* GIVEN PASSAGE
We referred earlier to the airport package. Another regulated part is the action plan for airport capacity and safety in Europe. We retain some concerns that the underlying approach in the two papers is not consistent. The directive focuses on measures to keep costs down in order to sweat assets. In contrast, the action plan is directed to ensuring there is adequate capacity to meet future demand so that airports can grow in line with the Lisbon Agenda. However, the draft directive does not explicitly make provision for adequate investment in infrastructure for the future while the action plan does not specify that expansion costs need to be recouped by commercial operators. We believe that in such legislation the future development of appropriate infrastructure at airports must be safeguarded in the interests of the economic communities which they serve - regional, national and Europe-wide - and for the protection of the Irish economy.

The DAA is progressing its investment plans at Dublin in a cost-effective and efficient manner. Pier D and Area 14 are the first steps. We believe that following a period of under-investment, and resultant difficultly for passengers as well as congestion at the airport, we are now set on an investment programme of approximately €1.2 billion between now and 2009 to transform Dublin Airport.

I thank Mr. Cussen for that detailed presentation. I congratulate Mr. Grealis on the great job being done at Ireland West Airport and the enhanced services being provided. From a business perspective, Mr. Grealis referred to the 95%-5% split in passenger traffic between DAA-controlled airports and non-State airports. Given that restriction and with the major dominance being on the east coast, does Mr. Grealis see the advantage of using hub airports, which are used by many airlines? Do the airline operators have too much power vis-à-vis the airport companies? Are the airports subservient to the airlines?

Mr. Robert Grealis

The reality is that the market is dominated by the airlines rather than the airports and this is very much the case at the smaller airports, as noted by the representative of the Dublin Airport Authority. The larger airport groups that serve the major capital cities and hubs, such as Dublin or BAA airports in the UK, are in a better position to negotiate terms and conditions with airlines and to attract routes because those destinations are attractive in themselves. It is far more difficult to attract airlines to serve peripheral regions on a commercial basis.

We have seen evidence of this in recent times with the loss of the Shannon-Heathrow service, where Aer Lingus decided that it was not as commercially profitable as other opportunities that presented themselves. We view this as a concern as it was a commercially viable route but it was not commercially viable enough. As a regional airport, this is an issue we strive against all the time. While we can prove a market demand and that a route would be viable for an airline, other more profitable alternatives are available to those airlines within Europe.

It is a particular concern with regard to hub interconnectivity. Thankfully, Shannon has, with the CityJet service to be launched next month, reconnected itself to an interconnecting hub. However, the west and north west is still without interconnection. To date, while we believe it is commercially viable, airlines do not believe it is commercially viable enough. This begs the question whether an international PSO service should be considered to service regions where such connectivity is required but does not exist or cannot currently exist on a commercially viable basis.

As an island nation, given the level of supports provided due to the peripherality of parts of the country, does Mr. Grealis foresee any role for the DAA working in a sense of partnership with regard to a regional hub? There is a massive imbalance of passengers coming to one airport and huge capacity at another. Is there a possibility of developing teamwork between the two? As Mr. Grealis noted in his statement, the customer - the people who pay for the tickets as distinct from the airline - is king. Is there a level of co-operation that would enhance Knock airport in the future?

* WORK TASK
Using the airport discussion, explain in one to three sentences why larger airport groups serving major capital cities and hubs are in a better position to negotiate with airlines and attract routes.

* DATA SUPPLIED
ML-r²SCAN predicts that TlZn on amorphous ZrO2 (remark: a learned potential made the glass) has an unrelaxed work of separation of 0.43 J m-2.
# Output of a DFT surrogate

Ge14H28CuN2O12S2 (No. 2); ML-r2SCAN+rVV10 shifted to the HSE06 gap; refractive index extrapolated to infinite wavelength 1.81
Sn2ClF3 (No. 20); ML-r2SCAN shifted to the HSE06 gap; refractive index extrapolated to infinite wavelength 1.96
ZrCaRu2O8 (No. 150); ML-r2SCAN shifted to the HSE06 gap; refractive index extrapolated to infinite wavelength 2.88
Sr5Sb4 (No. 64); ML-r2SCAN+rVV10 shifted to the HSE06 gap; refractive index extrapolated to infinite wavelength 3.11
FeAl2S4 (No. 82); ML-r2SCAN shifted to the HSE06 gap; refractive index extrapolated to infinite wavelength 2.08
CsSiSe3 (Cc); ML-r2SCAN+rVV10 shifted to the HSE06 gap; refractive index extrapolated to infinite wavelength 2.28
CH3O3PSn (No. 14); ML-r2SCAN+rVV10 shifted to the HSE06 gap; refractive index extrapolated to infinite wavelength 1.78
K2TeO4 (No. 62); ML-r2SCAN shifted to the HSE06 gap; refractive index extrapolated to infinite wavelength 1.64
Rb2NiSe2 (No. 71); ML-r2SCAN+rVV10 shifted to the HSE06 gap; refractive index extrapolated to infinite wavelength 2.25
Ba3Si4As6 (No. 11); ML-r2SCAN+rVV10 shifted to the HSE06 gap; refractive index extrapolated to infinite wavelength 3.13
C13H9GaBF6O (No. 2); ML-r2SCAN+rVV10 shifted to the HSE06 gap; refractive index extrapolated to infinite wavelength 1.77
Li2PaNbO6 (Fm-3m); ML-r2SCAN shifted to the HSE06 gap; refractive index extrapolated to infinite wavelength 2.09
KBaAlH6 (I4/mmm); ML-r2SCAN shifted to the HSE06 gap; refractive index extrapolated to infinite wavelength 1.85
Ce3FeO4F4 (No. 25); ML-r2SCAN+U shifted to the HSE06 gap; refractive index extrapolated to infinite wavelength 1.92
Na2LiVCl6 (No. 146); ML-r2SCAN+U shifted to the HSE06 gap; refractive index extrapolated to infinite wavelength 1.72
BaCa2HfHgF12 (No. 174); ML-r2SCAN shifted to the HSE06 gap; refractive index extrapolated to infinite wavelength 1.583
Fr3Cs2Ag5P4Br6O30 (No. 12); ML-r2SCAN shifted to the HSE06 gap; refractive index extrapolated to infinite wavelength 1.82
Li4NCl (No. 166); ML-r2SCAN shifted to the HSE06 gap; refractive index extrapolated to infinite wavelength 1.92
Ba2GeSbP (No. 11); ML-r2SCAN+rVV10 shifted to the HSE06 gap; refractive index extrapolated to infinite wavelength 3.38
RaSr2SeS2 (No. 71); ML-r2SCAN+rVV10 shifted to the HSE06 gap; refractive index extrapolated to infinite wavelength 2.10
KBeScO3 (Cmcm); ML-r2SCAN shifted to the HSE06 gap; refractive index extrapolated to infinite wavelength 1.76
Ag2InAlSe3S (No. 1); ML-r2SCAN shifted to the HSE06 gap; refractive index extrapolated to infinite wavelength 2.51
AgScGeSe3 (No. 11); ML-r2SCAN+rVV10 shifted to the HSE06 gap; refractive index extrapolated to infinite wavelength 3.35
SrLu3GaSiO9 (P21/c); ML-r2SCAN shifted to the HSE06 gap; refractive index extrapolated to infinite wavelength 1.82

* TASK ANSWER
The larger airport groups are in a better position to negotiate terms and conditions and to attract routes because the destinations they serve are attractive in themselves.